The waiter didn’t miss a beat. He stopped, tray balanced on his right hand, and affected a sympathetic look.

“You can’t smoke here”, he said.

“Where can we smoke?”, I asked, looking around. “Is this a non-smoking bar?”

“San Luis Obispo is a non-smoking city. The first in all of California. There’s no place to smoke anywhere within the city limits.”

This seemed to give him great satisfaction. I pushed my Marlboro back into the soft pack. Our dream dashed, we sipped our glasses and quietly fumed – metaphorically if not actually. The famous line from that Humphrey Bogart classic Casablanca came out of my mouth.

“Of all the bars in all the towns in all the world, we had to walk into this one.”

We discussed whether or not our teetotal, vice-free relatives had sent us here deliberately, knowing we would be safe from ourselves for another twenty four hours. Away from their censorious gaze, maybe the virtuous citizens of San Luis Obispo has been entrusted with our safekeeping. Like a town full of Holier-than-thou probation officers determined to stop us straying back into sinful habits. We had been sent to the smoking equivalent of Stepford, where the citizens were modified for the coming vice-free C21st.

So, San Luis Obispo was California’s first entirely non-smoking town. This was back in 1991. And, as we know, where California leads, the world follows. We were glimpsing the future. Now, other than in a handful of countries, smoking is a leprous pursuit. Cigarettes are from a bygone era. They are relics from the silver screen, from films when, it seemed, every character smoked and Hollywood cool required the addition of a pure white roll of tobacco clamped between the lips. In this Logan’s Run future-scape, we were at the pioneering edge of a legislated world where an individual’s right to free choice had been taken away. And all in the Land Of the Free.

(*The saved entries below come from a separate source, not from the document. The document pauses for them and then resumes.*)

Calculated properties

Hf2Sb (I4/mmm), substitutional Bi impurity at the Sb site, 1 in 16 | GGA-PBEsol | DOS near EF (about ±0.4 eV) 0.712 states/eV per atom
MoNbN2 (Pmma), neutral missing N atom (next to 2 Mo and 4 Nb), 32-atom cell | r²SCAN+D3(BJ) | DOS near EF (about ±0.4 eV) 0.415 states/eV per atom
Pd9Ti2Y (P4/mmm), substitutional Pt impurity at the Pd site (site 4 of 4), 1 in 18 | r²SCAN | DOS near EF (about ±0.4 eV) 0.291 states/eV per atom
W2NiCoP4 (P-3m1) | M11-L | DOS near EF (about ±0.4 eV) 0.275 states/eV per atom
L10 NiFe (P4/mmm), Sb substituting for Fe, 1 in 16 | GGA-PBEsol | DOS near EF (about ±0.4 eV) 0.797 states/eV per atom | electron spin polarization in an energy window around EF -32.08 % | net spin magnetization integrated over the cell 47.3 Bohr magnetons | highest spin magnetic moment among all atomic sites 2.649 Bohr magnetons
NiPdSr2As4 (Pm), substitutional Pt impurity at the Pd site, 1 in 4 | GGA-PBEsol | DOS near EF (about ±0.4 eV) 0.401 states/eV per atom
Sc4Y (C2/m), neutral missing Sc atom, 30-atom cell | r²SCAN+D3(BJ) | DOS near EF (about ±0.4 eV) 1.679 states/eV per atom
AlZnCu2Se4 (I-42m), substitutional Si impurity at the Al site, 1 in 4 | LDA | DOS near EF (about ±0.4 eV) 0.441 states/eV per atom
Al9PdAg5 (R3) | HSE03+SOC | DOS near EF (about ±0.4 eV) 0.242 states/eV per atom
AlAgY (P31m) | HSE12s | DOS near EF (about ±0.4 eV) 0.474 states/eV per atom
MgRh2BiO6 (R3), neutral Rh-on-Bi antisite, 40-atom cell | GGA-PBEsol (remark: doubtful: the average over energy may be far from the value at the Fermi level itself, and can even change the other way) | DOS near EF (about ±0.4 eV) 0.349 states/eV per atom
cubic palladium diselenide | rVV10+SOC | DOS near EF (about ±0.4 eV) 0.602 states/eV per atom
MoCrSr4O8 (Cmmm) | rSCAN | DOS near EF (about ±0.4 eV) 0.197 states/eV per atom | electron spin polarization in an energy window around EF 47.59 % | highest spin magnetic moment among all atomic sites 2.634 Bohr magnetons
LaGe5 (Immm), substitutional Al impurity at the Ge site (10-fold site), 1 in 20 | HISS | DOS near EF (about ±0.4 eV) 0.325 states/eV per atom
Co2ZrSi2 (I4/mmm), Ir substituting for Co, 25% Ir | MS0 | DOS near EF (about ±0.4 eV) 0.408 states/eV per atom
Mg4Ag3 (R-3) | LDA (remark: doubtful) | DOS near EF (about ±0.4 eV) 0.325 states/eV per atom
PtCoRuTa (Pmmm) | MVS | DOS near EF (about ±0.4 eV) 0.792 states/eV per atom
Cr3Ca2O8 (C2/m) | r²SCAN | DOS near EF (about ±0.4 eV) 0.331 states/eV per atom | electron spin polarization in an energy window around EF 100 % | highest spin magnetic moment among all atomic sites 1.951 Bohr magnetons
PdFe2Nb8Sb4 (C2), substitutional Ti impurity at the Nb site, 1 in 16 | HSE | DOS near EF (about ±0.4 eV) 0.426 states/eV per atom
GaInCo4Y4 (C2) | vdW-DF-cx | DOS near EF (about ±0.4 eV) 0.881 states/eV per atom | electron spin polarization in an energy window around EF -8.04 % | highest spin magnetic moment among all atomic sites 0.375 Bohr magnetons
copper molybdate-III | GGA-PBEsol (remark: not the ground state; doubtful: two programs disagree under PBEsol) | DOS near EF (about ±0.4 eV) 0.228 states/eV per atom
AuYSi (P63/mmc), neutral Au on the Si site, 24-atom cell | r²SCAN+D3(BJ)-ATM+SOC | DOS near EF (about ±0.4 eV) 0.441 states/eV per atom
Pt5MnP (P4/mmm) | HSE | DOS near EF (about ±0.4 eV) 0.317 states/eV per atom | electron spin polarization in an energy window around EF 13.21 % | highest spin magnetic moment among all atomic sites 4.458 Bohr magnetons [measured: ordered moment = 3.051 μB (for Mn, 9 K, powder neutron diffraction)]
Sn4In2CuAu (P3m1), neutral Sn on the Cu site, 32-atom cell | r²SCAN+SOC | DOS near EF (about ±0.4 eV) 0.395 states/eV per atom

Our trip continued on up to San Francisco and we smoked in the car, the wind in our hair and rebellion in our souls. We sought out the byroads and little out-of-the-way towns such as Cayucos, which had a billboard welcoming you to “the town that time forgot”. This sounded promising. A town lost in time wouldn’t have draconian laws about smoking – it would probably welcome smokers like long lost friends. Cayucos proved to be exactly what it promised, but not in the way we had hoped.

We walked into the only bar, complete with a pair of swinging old saloon doors. When we walked in, everything stopped. All eyes focused on us. The one eyed woman at the bar turned her eye patch our way and then, seeing we were nothing special, turned again and resumed her conversation with the barman. On the television they were playing live testimony from the Judge Clarence Thomas hearing. Thomas was being grilled for a place on the bench of the Supreme Court and there was a lot of furore about his alleged harassment of his colleague, Anita Hill. As the cross examination of Hill played out in the bar, the scary one eyed woman exclaimed:

“Hell, I di’n’t wan’ no neegra judge, anyhaa”, and laughed as she spat on the floor. The bar laughed with her.

Redneck woman in bar
We were in Redneck California – a whole different world

She drank what looked like a red eye. Beer, tomato juice, Tabasco, and Worcestershire sauce, ice. And with a fresh raw egg broken and dropped on the top. It looked like a glass of horror and it went perfectly with its owner. We sat tight lipped in the corner of the saloon, drank quickly and left. We were between a rock and a hard place. No smoking or smoking with racism and threat on the side. It was a toss up.

We headed for the hills and San Simeon, where William Randolph Hearst built his fantasy estate. They filmed the Roman villa scenes around the swimming pool here and the place was open house for many a freeloader. One pair of twins stayed a decade before finally being turfed out. You can see why it’s tempting to stay. The decor was shipped in from all over the world – the dining room is an Italian monastery sawn in pieces, crated up, despatched to California and re-assembled on this hill in the middle of nowhere.

We finished our ogling at what wealth can create and headed back down the route to Santa Barbara. A stroll along the beach and for dinner at the Harbor Restaurant on Stearns Wharf. Maybe life without cigarettes wasn’t so tough. The shank of the day and a stomach full of seafood made us content. Does that mean we’re Californians now?